__What to produce__
The expected answer is every line of the material that contains the word "diffraction".

Top of Information shown

Formula & Space group & Case & experiment & Functional & Cell volume per atom [Å3/atom] \\
\hline
KCo2In9 & P6/mmm & at 0.5 GPa & KCo2In9 (P6/mmm) at ambient pressure: volume 23.63 Å³/atom (293 K, diffraction) & DFT (r2SCAN) & 23.2 \\
Mo$_2$CoS$_4$ & #12 & -1% biaxial strain in the (010) plane & unstrained Mo2CoS4 (C2/m): volume 15.82 Å³/atom (diffraction) & GFN1-xTB (tight binding) & 15.8 \\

Bottom of Information shown

__Written response__
KCo2In9 & P6/mmm & at 0.5 GPa & KCo2In9 (P6/mmm) at ambient pressure: volume 23.63 Å³/atom (293 K, diffraction) & DFT (r2SCAN) & 23.2 \\
Mo$_2$CoS$_4$ & #12 & -1% biaxial strain in the (010) plane & unstrained Mo2CoS4 (C2/m): volume 15.82 Å³/atom (diffraction) & GFN1-xTB (tight binding) & 15.8 \\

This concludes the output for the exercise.